Wednesday, May 01, 2013

First Wednesday Book Review Club: BURIAL RITES, Hannah Kent


Burial Rites











It it nearly impossible to believe that a 27 year old Australian graduate student wrote this book, so mature and polished is the writing. 

BURIAL RITES, based on the last execution of an Icelander, is the story of Agnes Magnusdottir, a woman found guilty of the murder of two men in 1828. The story begins when she is brought to a rural farmhouse to await her execution. The family is appalled at having a murderess among them, but there is no other place for her to await her execution. At least she will serve as an unpaid servant in the interim. She proves useful to the family and community more than once.

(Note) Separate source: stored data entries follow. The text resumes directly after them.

Calculated properties

1. carborundum (SiC) [P6_3/mmc, hexagonal], neutral Si monovacancy, 48-atom host supercell, C-rich regime: DFT (PBE) (remark: doubtful: it includes the strain energy of another functional's geometry) formation energy 2.80 eV
2. Ge3Sn [P3m1], neutral Sn vacancy (site 2 of 2), 32-atom cell, Ge-rich: DFT (r2SCAN) (remark: doubtful: it includes the strain energy of another functional's geometry) formation energy 1.39 eV
3. HfSi4C5 [I-4, tetragonal], neutral Si-on-C antisite defect (next to 1 Hf and 3 Si), pure-element reservoirs, 40-atom supercell: revTPSS (remark: doubtful: it includes the strain energy of another functional's geometry) formation energy 3.00 eV
4. ordered Zr0.25Ti0.75Si2 [Amm2, orthorhombic], neutral Ti-on-Si antisite defect (next to 4 Si, 2 Ti and 2 Zr), pure-element reservoirs, 36-atom supercell: vdW-DF-C09 (remark: doubtful: it includes the strain energy of another functional's geometry) formation energy 1.34 eV
5. indium(II) telluride (InTe) [I4/mcm, tetragonal], neutral In monovacancy (10-fold site), 32-atom host supercell, In-rich regime: DFT-LDA formation energy 0.32 eV
6. ordered PbS0.125Se0.375Te0.5 [C2/m, monoclinic], neutral Te monovacancy (site 1 of 2), pure-element reservoirs, 32-atom supercell: DFT (PBEsol) formation energy 2.07 eV
7. CuRh2Se4 [I4_1/amd, tetragonal], neutral Rh monovacancy, pure-element reservoirs, 28-atom supercell: DFT (PBEsol) formation energy 2.21 eV
8. ordered Sn0.5Ge0.5O [P4/nmm, tetragonal], neutral Sn-on-Ge antisite defect, pure-element reservoirs, 32-atom supercell: r2SCAN+rVV10 formation energy -0.56 eV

A young minister is brought in to counsel Agnes in the months before her death. It is mostly he, a good man who's more than a little in love with her, who hears most of her story. Although in the close quarters of the farmhouse, the family hears her tale too. 

Kent uses the Icelandic language here and there and summons up great authenticity by her incredibly well researched details into what everyday life was like in Iceland in the1820s. We never doubt the sense of place or the rightness of what the characters say and think. 

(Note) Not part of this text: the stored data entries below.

Simulation summary

r2SCAN+rVV10 run on Ru(0001) (clean surface), surface Ru atom (bonded to 9 Ru, and to Cl of the adsorbate; level with the adsorbate-free surface's top heavy atom) beside intact adsorbed HCl, coverage 0.99 per nm² (remark: at best metastable, as a reacted form is lower) finished: shortest bond length Ru-Ru = 2.60 Å, longest bond length Ru-Ru = 2.73 Å, bond length Ru-Cl (to the adsorbate) = 2.57 Å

Calculated properties

formula & symmetry & case & method & result \\
\hline
In2GaAlO6 & P-6m2 & -1.6% uniaxial strain along [0001] & HSE06@PBE & computed bandgap 3.20 eV \\
InGaNAs & R3m & - & SevenNet-l3i5 (machine-learned potential) & average volume per atom 19.6 Å3/atom \\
Simulation summary

According to DFT-PBEsol, In4N2PSb in P3m1 (-3% biaxial strain in the (0001) plane) (remark: doubtful) has a strain energy E_s of 13.38 meV/atom. At the HSE06+D3 level, Hf3S4Se2 in P31m shows a lattice parameter along the a axis of 6.327 Å, a c of 6.147 Å, a D_calc of 6.402 g/cc, an average distance from each atom to its closest neighbor of 2.558 Å and a mean bond length at the Hf site for 6-fold coordination of 2.574 Å. At the DFT-HSE06 level, AlGa2In2N5 in I-4m2 shows a theoretical smallest valence-to-conduction band gap at the same k-point of 1.972 eV and a directionally averaged hole effective mass (harmonic mean) of 0.387 m0. According to DFT-PBEsol, ThCr2Si2-type Rh2SrAs2 has a theoretical band-gap energy of 0.0 eV. At the DFT-HSE06 level, MoWTaAs3 in R3 (remark: doubtful: it includes the strain energy of another functional's geometry) shows a heat of formation of -0.3 eV per atom. At the DFT-r2SCAN level, W2P in I4/mcm (remark: without LO-TO splitting) shows a highest phonon wavenumber at q = 0 (without LO–TO splitting) of 395 cm^-1. According to DFT-r2SCAN, YTiB4 in Pmma (2 + 2 superlattice) has an electron-phonon coupling constant λ of 0.340 and a mean free path of electrons at 300 K of 9.421 nm. According to mBEEF, RuNbO4 in Cmmm (remark: doubtful: the cells may be in different spin or electronic states, so their differences needn't come from the stated change) has a DOS near E_F (about ±0.2 eV) of 0.605 states/eV per atom. Measurements on unstrained GaSe (hexagonal layered (beta), P63/mmc) find a highest zone-centre phonon of 306.4 cm⁻¹ (single crystal, Raman scattering). According to HSE06+D3(BJ), gallium selenide in P6_3/mmc (fixed GaS cell) (remark: without LO-TO splitting) has a highest phonon wavenumber at q = 0 (without LO–TO splitting) of 346 cm^-1. According to LAK, In2Al3As4Sb in R3m (remark: doubtful: it includes the strain energy of another functional's geometry) has a heat of formation of -0.4 eV per atom. At the DFT-r2SCAN level, Cu2MgGeTe4 in I-42m shows a heat of formation of -0.3 eV per atom. At the DFT-HSE06 level, AgNaSe in Cmme (fixed NaAgS cell) shows a theoretical smallest valence-to-conduction band gap at the same k-point of 3.171 eV.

It is never a happy story for any of the characters, but the pages turned quickly because the writing is that good. HIghly recommended. This is sure to be one of the big books of this sumer and fall.

For more book reviews, check with Barrie Summy. 

7 comments:

Margot Kinberg said...

Patti - Oh, now you've got me intrigued! I like historical fiction and this one sounds like a compelling story. Thanks for sharing.

Sarah Laurence said...

This book sounds very interesting, both the premise and the writing. You make me want to read it even though I don't read much historical fiction.

Barrie said...

This book sounds so good. I'm bummed it doesn't come out until September. After reading your review, I immediately thought of The Weight of Water by Anita Shreve. Which I loved. Patti, are the two books at all similar?

pattinase (abbott) said...

I know I read that book but I can't remember it well enough to say. I think it was someone in the present investigating a murder whereas this is totally in 1825 and in Iceland, which seems quite exotic. I was surprised at how religious these people were.

pattinase (abbott) said...

I know I read that book but I can't remember it well enough to say. I think it was someone in the present investigating a murder whereas this is totally in 1825 and in Iceland, which seems quite exotic. I was surprised at how religious these people were.

Alyssa Goodnight said...

How wonderful to hit it out of the park on your first try as a writer! :) And it doesn't seem like she picked a particularly easy topic either...

Great review!

Jennifer A. Jilks said...

This is a good tip. I'm always looking for historical fiction. Thanks for the review!